Tamara Ivanova was as a young actress involved with three famous men, Maxim Gorky, Vsevolod Meyerhold and Isaak Babel. But she is better known as an editor of her husband's work and for her memoirs of Babel and of Boris Pasternak.

She was born Tamara Kashrina, into a rich middle-class family. Aged 19, as a pupil of the theatre director Vsevolod Meyerhold, she met Gorky - then at the peak of his fame - in Moscow. Gorky, as is known, had had affairs with the actress Maria Androeva and later with Baroness Moura Budberg. Now it emerges that he was a lover of the young Ivanova. It was Gorky who suggested that she, as an educated girl, should work in the Soviet education system.
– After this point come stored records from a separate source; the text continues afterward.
{"compound": "X2-scandium monosilicate", "space_group": "C2/c, monoclinic", "system": "at T = 600 K", "method": "r2SCAN", "wavenumber below which vibrational modes carry 50% of the heat current [cm-1]": 77, "wavenumber below which vibrational modes carry 90% of the heat current [cm-1]": 366}
{"compound": "cesium neodymium tetraphosphate", "space_group": "P21, monoclinic", "method": "r2SCAN", "Fröhlich coupling constant α for electrons": 3.73, "e⁻ polaron binding energy [meV]": 173, "electron-polaron mass m_pol [mₑ]": 1.3, "effective longitudinal optical phonon frequency [meV]": 44}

First-principles data

PBE0-D3(BJ) run on gas-phase reaction ZrH4 → ZrH3 + H finished: interatomic distance from zirconium to the hydrogen atom of the leaving ligand in the reactant = 1.843 angstrom, total Wiberg-Mayer bond order to the leaving ligand = 0.91, compliance-based force constant of the bond that breaks = 167 N/m, atoms-in-molecules (AIM) charge on the leaving ligand in the reactant = -0.55 e, bond snapping energy (electronic, unrelaxed fragments) = 309 kJ/mol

First-principles data

Compound	Space group	System	Method	Energy of a vacancy of Te with the RPA's correction [eV]
Sb1 Si1 Te3	R-3, rhombohedral	neutral vacant tellurium site	r2SCAN with the RPA's correction	1.74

Simulation summary

HSE06 run on CuGaCr4S8 [F-43m], neutral Cu interstitial, 28-atom cell, from the pure elements (remark: not the ground state; doubtful: it includes the strain energy of another functional's geometry) finished: ΔE_f = 1.79 eV
HSE06 run on AgCd2AlSe4 [I-42m], (100) surface, 12.0 Å film finished: calculated electronic band gap = 1.79 eV
HSE06 run on BaAs3 [#12] finished: calculated electronic band gap = 0.98 eV
r2SCAN+rVV10 run on 1T-ZrTe2 [#164], Pb at the Zr position, 5.56% Pb substitution finished: DOS near E_F (about ±0.4 eV) = 0.269 states/eV per atom
PBEsol+DMFT run on Cs2NiBr5 [#107], (100) facet, 11.3 Å thick layer finished: maximum dynamically screened moment of a d shell in the paramagnetic state = 1.153 μB, largest equal-time local magnetic moment of any d shell = 1.467 μB
PET-OMAD-S (machine-learned potential) run on MgHg4STe4 [#119] finished: heat of formation = -0.26 eV per atom
r²SCAN run on Nb4Pt [#12] finished: cell volume per atom = 17.2 Å³ per atom
r²SCAN run on δ-Pd2Al3, Ti at the Pd position, 1 out of 18 finished: ΔE_sub = 3.03 eV
optB88-vdW run on LuSbI6 [C2], sheet, 2 layers finished: electron affinity = 3.68 eV
GGA-PBEsol run on Mg5IrPd4 [#123], (101) facet, 9.3 Å thick layer finished: DOS near E_F (about ±0.2 eV) = 0.420 states/eV per atom
optB86b-vdW run on Nb2Al3 [#12], (100) facet, 10.4 Å thick layer (remark: doubtful: it includes the strain energy of another functional's geometry) finished: surface formation energy = 2.00 J/m²
r2SCAN+rVV10 run on SrMg2Zn2 [#139], (100) facet, 13.3 Å thick layer finished: workfunction = 3.41 eV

As Tamara Nevreva (she was briefly married to Nikolai Nevrev, one of her father's business associates, by whom she had a daughter), she became one of the social workers at "Likbez" (Liquidation of Illiteracy), an organisation set up by Lenin's decree in 1919. Her boss was Lenin's wife, Nadezhda Krupskaya. Two years later Gorky emigrated but Ivanova continued for 10 years organising classes for illiterate adults and schools for children all over Russia. She was one of the close circle who met Gorky on his return from self-exile in 1931 and under his wing in 1932 she set up and ran the women writers' section of the Union of Soviet Writers . She remained in the job until 1962.
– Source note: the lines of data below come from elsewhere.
Calculated properties

Compound & Symmetry & Case & Method & Remark & Result \\
\hline
Ge1 O4 Si1 & I$\bar{4}$ & - & r2SCAN+D3(BJ) & - & maximum zone-centre vibrational frequency of the computational cell 1107 cm^-1; ΔE$_{mix}$ vs. I$\bar{4}$2d SiO$_{2}$ and I$\bar{4}$2d GeO$_{2}$ 10.04 meV per atom \\
W-Mo compound W$_{3}$Mo & P4/mmm & - & TM & - & cell volume per atom 15.8 Å3/atom \\
Ge1 Hf1 O8 Sn2 & Pmmm & - & r2SCAN+rVV10 & - & m$_{e}$* 0.28 m_0 \\
Hf1 S1 Se5 Ti2 & P3m1 & at the lattice parameters of HfSn$_{2}$SSe$_{5}$ & r2SCAN+D3(BJ) & - & mean nearest-neighbour distance 2.607 Å; mean bond length between the Ti site and its 6 nearest neighbours 2.607 Å \\
Zr$_{2}$AlSi$_{2}$ (zirconium aluminum silicide) & Immm & - & MACE-MPA-0 (machine-learned potential) & - & lowest zone-centre optic mode frequency (negative when imaginary) 109.6 cm^-1 \\
C1 N3 Zr4 & Cmmm & - & HSE06 & - & theoretical band gap E$_{g}$ 0.00 eV \\
Ti5VAl2C4 & P3m1 & - & HSE06 & - & near-Fermi-level density of states (DOS, window half-width ≈ 0.4 eV) 0.264 states/eV per atom \\
Ti-Ta-Al compound Ti$_{2}$TaAl$_{9}$ & Fmmm & - & EAM (force field) & doubtful: it relaxed to a cell whose proportions differ from the given one's by over 8% & lowest zone-centre optic mode frequency (negative when imaginary) -33.03 cm^-1 \\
Simulation summary

Within rev-vdW-DF2//r²SCAN+rVV10, the reaction LaCl3(PMe3)* + PMe3(g) → LaCl3(PMe3)2* at a top La atom (originally bonded to 6 O) on clean (0001)-oriented surface of La$_{2}$O$_{3}$ in the hexagonal phase (surface unit cell of 1.20 nm²) (remark: not checked against measurements; a state may be metastable; the last uptake includes an O atom's return to its site) is found to have a reaction energy of the ligand's uptake of -0.45 eV.
Within r²SCAN + T-matrix and Boltzmann transport, V on Al's site in zinc-blende AlAs in F-43m (neutral, 2 unpaired electrons, 1e20 defects/cm³) (remark: this method missed its lab check; leaves out scattering by the defect's spin or reorientation) is found to have a mean phonon-defect scattering rate from the mass change alone (0.5 THz) of 0.0016 ns⁻¹, a mean phonon-defect scattering rate from the mass change alone (1 THz) of 0.030 ns⁻¹, a mean phonon-defect scattering rate from the mass change alone (1.5 THz) of 0.20 ns⁻¹, a mean phonon-defect scattering rate from the mass change alone (2 THz) of 1.1 ns⁻¹, a mean phonon-defect scattering rate from the mass change alone (3 THz) of 8.9 ns⁻¹ and a mean phonon-defect scattering rate from the mass change alone (4 THz) of 5.7 ns⁻¹.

{"compound": "ReH₆Cl₁₂", "space_group": "P-1, No. 2", "method": "r2SCAN+rVV10", "electron effective mass m* [m0]": 9.50}
{"compound": "MnV2Br6", "space_group": "C2/m", "method": "r2SCAN+U+rVV10", "electron effective mass m* [m0]": 2.00}
{"compound": "RbBa₂MnCl₈", "space_group": "P-1, No. 2", "method": "r2SCAN+U+rVV10", "electron effective mass m* [m0]": 11.00}
{"compound": "Ba(NH₃)₂S₂", "space_group": "P-1, No. 2", "method": "r2SCAN+rVV10", "electron effective mass m* [m0]": 0.61}
{"compound": "Ra3MgTaNbO9", "space_group": "P3m1", "method": "r²SCAN", "electron effective mass m* [m0]": 1.20}
{"compound": "Na₃LuCl₆", "space_group": "R-3, No. 148", "method": "r2SCAN+rVV10", "electron effective mass m* [m0]": 4.10}
{"compound": "Pr2CoPtO6", "space_group": "P21/c", "method": "r2SCAN+U", "electron effective mass m* [m0]": 2.50}
{"compound": "Na₂PaNpN₄", "space_group": "P2/m, No. 10", "method": "r²SCAN", "electron effective mass m* [m0]": 9.60}
{"compound": "SrCa₂Te₃", "space_group": "Immm, No. 71", "method": "r2SCAN+rVV10", "electron effective mass m* [m0]": 0.37}
{"compound": "chalcopyrite silver aluminum selenide", "method": "r²SCAN", "electron effective mass m* [m0]": 0.17}
{"compound": "ScSbO₃", "space_group": "R3m, No. 160", "method": "r²SCAN", "electron effective mass m* [m0]": 0.63}
{"compound": "C₁₃H₈BrN₃O", "space_group": "P-1, No. 2", "method": "r2SCAN+rVV10", "electron effective mass m* [m0]": 4.80}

First-principles data

According to harmonic transition-state theory on r2SCAN+rVV10//rev-vdW-DF2, the surface step C$_2$H$_5$* + O* → C$_2$H$_4$* + OH* on the (111) face of iridium (remark: the same calculation in rev-vdW-DF2 missed its lab check on barriers) has a log10(k$_f$/s⁻¹) at 200 °C, per site at unit coverages of 0.8, a log10(k$_f$/s⁻¹) at 300 °C, per site at unit coverages of 2.8, a log10(k$_f$/s⁻¹) at 400 °C, per site at unit coverages of 4.2 and a log10 of the reverse reaction rate per site in s⁻¹ at unit coverages and 300 °C of 2.4.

In the 1920s she appeared in several of Meyerhold's productions. In 1926 she met the Jewish writer Isaak Babel, and in 1927, the year she had a son, Mikhail, by Babel, she met her future husband Vsevolod Ivanov, when she directed his government-promoted play An Armoured Train 14-69, originally written in 1922, at the prestigious Moscow Art Theatre. Ivanov was a member of the literary group "Serapion Brothers", set up in 1921 and backed by Gorky. They married in 1932.

After Meyerhold's arrest and disappearance in July 1939 all his former pupils and people connected to him kept a low profile and Tamara Ivanova turned to translating. It was she who introduced to Russian readers the French writers Louis Aragon, Elsa Triolet and Jean Cocteau. Shortly after the Soviet Union entered the Second World War in June 1941, when the German armies were advancing towards the capital, she again became engaged in social work, this time with the task of evacuating orphans from Moscow and its suburbs, while her husband was one of the three war correspondents of Izvestia, whose non-journalistic writings she also edited.

In the post-war years she returned to translating and also began writing herself. Her best-known book was about Isaak Babel, who was arrested just before Meyerhold and disappeared in the Gulag (shot) two years later. The book had to wait until the Khrushchev regime to be published. Her recollections of Boris Pasternak, the 1958 Nobel Prize laureate for literature, were published only under Gorbachev, when it was officially recognised that the writer's harassment had been a mistake.

After her husband's death in 1963 she edited his books, plays and diaries. In 1985, she published a memoir, My Contemporaries As I Knew Them, which she had written in the 1970s. The book was very successful and was twice reprinted.